Tim’s father joined the RAF and his uncle the Navy. Tim had an itinerant childhood, following his father to his various postings.

When he was sent back to boarding school it was to Ellesmere College in Shropshire, far from his family’s Suffolk roots.

Men buiding a boat

The original Deben Cherub cost £125. The engine was £10 extra

Perhaps fittingly Tim has spent much of his professional life in Traveller education.

This work brought him home to Suffolk, but it was not until redundancy due to education funding cuts that he happened upon Ariel and fell in love with her.

Bringing her back to the yard where she’d been built by his grandfather and great-grandfather felt the right thing to do.

Over the 100 years of Debn Cherub history so far there have been periods when only one or two have remained actively sailing on the Deben.

The current gathering at the Woodbridge Boatyard is partly happenstance – Marvyn and his father had already purchased Lynette further upriver at Melton before a chance conversation gleaned the information that Woodbridge Boatyard was in need of a specialist marine engineer – but it has since been developed into deliberate policy.
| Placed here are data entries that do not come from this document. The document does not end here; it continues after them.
Calculated properties

[DFT (LDA)] MoCs2OCl5 [I4mm, no. 107]: largest spin moment on one atom = 0.791 μB
[LDA+U] FeRb2F5 [P4/mmm, no. 123] (remark: not the ground state): largest spin moment on one atom = 4.216 μB; vs experiment: FeRb2F5 (Pnma): ordered moment 3.4 μB (for Fe, extrapolated to low temperature, non-collinear, neutron diffraction)
[r²SCAN+rVV10] MnCaF6 [C2/m, no. 12], (010) face, 11.4 Å film (remark: doubtful: the result may have an error that comes from the set-up or the analysis): largest spin moment on one atom = 2.545 μB
[DFT (r2SCAN)] RuLaSbO6 [P312, no. 149]: largest spin moment on one atom = 1.307 μB
[optPBE-vdW] Cs2InCrCl6 [Fm-3m] (remark: not the ground state): largest spin moment on one atom = 2.871 μB
[r²SCAN+rVV10] CsMnBr3 (cesium manganese tribromide) [P63/mmc, no. 194], (10-10) face, 13.1 Å film (remark: not the ground state): largest spin moment on one atom = 4.601 μB
[r²SCAN+D3(BJ)] Mg2TiO4 (dimagnesium titanate) [Pbam, no. 55], titanium-site niobium, 1 in 4: largest spin moment on one atom = 0.336 μB
[HSEsol] Mg5VO6 [C2/m], (010) surface, 4.5 Å film: largest spin moment on one atom = 1.814 μB
[DFT (r2SCAN)] Sr4IrO6 [R-3c]: largest spin moment on one atom = 0.517 μB
[DFT (r2SCAN)] inverse trirutile Cr2WO6 [P42/mnm], (100) surface, 4.6 Å film (remark: not the ground state): largest spin moment on one atom = 2.423 μB
[HISS] Ni2PdPtFe2 [P4/mmm, no. 123], (110) face, 11.1 Å film (remark: doubtful: the cells may be in different spin or electronic states, so their differences needn't come from the stated change): largest spin moment on one atom = 3.437 μB
[DFT (LDA)] CrNaSe2 [P-3m1, no. 164]: largest spin moment on one atom = 3.358 μB; vs experiment: CrNaSe2 (R-3m): ordered moment 2.3 μB (for Cr, neutron diffraction)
DFT results

Ge4Se2STe (space group Cmmm) | SevenNet-l3i5 (machine-learned potential) | shear modulus (Hill average): 31.43 GPa | Young's modulus (Hill average): 78.22 GPa | Poisson's ratio (Hill average): 0.244 | longitudinal speed of sound in a polycrystal: 4.128 km/s | transverse speed of sound in a polycrystal: 2.401 km/s | elastic Debye temperature: 278.3 K
HfMo₃N₄ (space group I4/mmm, tetragonal), lattice fixed to that of HfTi₃N₄ | BEEF-vdW | theoretical band gap: 0.00 eV
ScLiZnAl (space group F4̄3m, cubic) | HSE06 | bulk modulus: 70 GPa
wurtzite BP (space group P63mc) | PET-OMAD-S (machine-learned potential) | highest zone-centre vibration of the computed cell: 789.2 cm⁻¹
Computed values

We ran diffusion Monte Carlo on cohesion (with LDA's fixed nodes, against r2SCAN+rVV10) on metaarsenic acid in P-1, #2 and found that its correction by diffusion Monte Carlo to the cohesive energy is -0.05 eV per atom.

We ran DFT-r2SCAN on Co2Sn3S3 in R-3, #148 and found that its volume is 18.8 Å³ per atom.

We ran DFT-r2SCAN on Tl2HgSnS4 in I-42m, #121 and found that its bulk modulus is 28 GPa.

We ran DFT-r2SCAN on MgZnTi2O6 in R3 and found that its shear modulus is 81 GPa and its Young's modulus is 211 GPa.

We ran DFT-r2SCAN on Ta2Be in I4/mcm, #140 and found that its net moment is 0.00 μB per atom.

We ran DFT-r2SCAN on CrTi2O5 in C2/c and found that its energy of formation is -3.01 eV per atom.

We ran DFT-r2SCAN on lithium aluminate in I-42d, #122 and found that its net moment is 0.00 μB per atom.

When a (1 1 0)-oriented surface of B27 titanium monosilicide is calculated with DFT-r2SCAN, the surface energy is 1.91 J/m².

When Brian Green, long-term owner of CC14, Jubilee, died and there was concern she might fall into disrepair, she was brought into yard ownership.

Technically Jubilee remains for sale, but boatyard manager Matt Lis explains that, since she is now ‘safe’, the quest for new owners is focussed on the boats with less certain futures.

Matt has what he terms a ‘re-homing shed’ where Charity, once sailed by those Crockett sisters, waits hopefully alongside other interesting but needy small yachts.

Jubilee, meanwhile, as a working member of the boatyard, is used to demonstrate some options for good environmental practice.

She’s antifouled with biocide-free Seajet Eko and her topsides are painted with Allbäck organic linseed oil-based paint.

She’s also the current holder of the recently revived Cherub Cup.

A community is gathering around these small yachts.

Marvyn, who has sailed on the Deben since childhood, finds it particularly satisfying to be able to offer the yard’s apprentices and friends the chance to experience this type of sailing.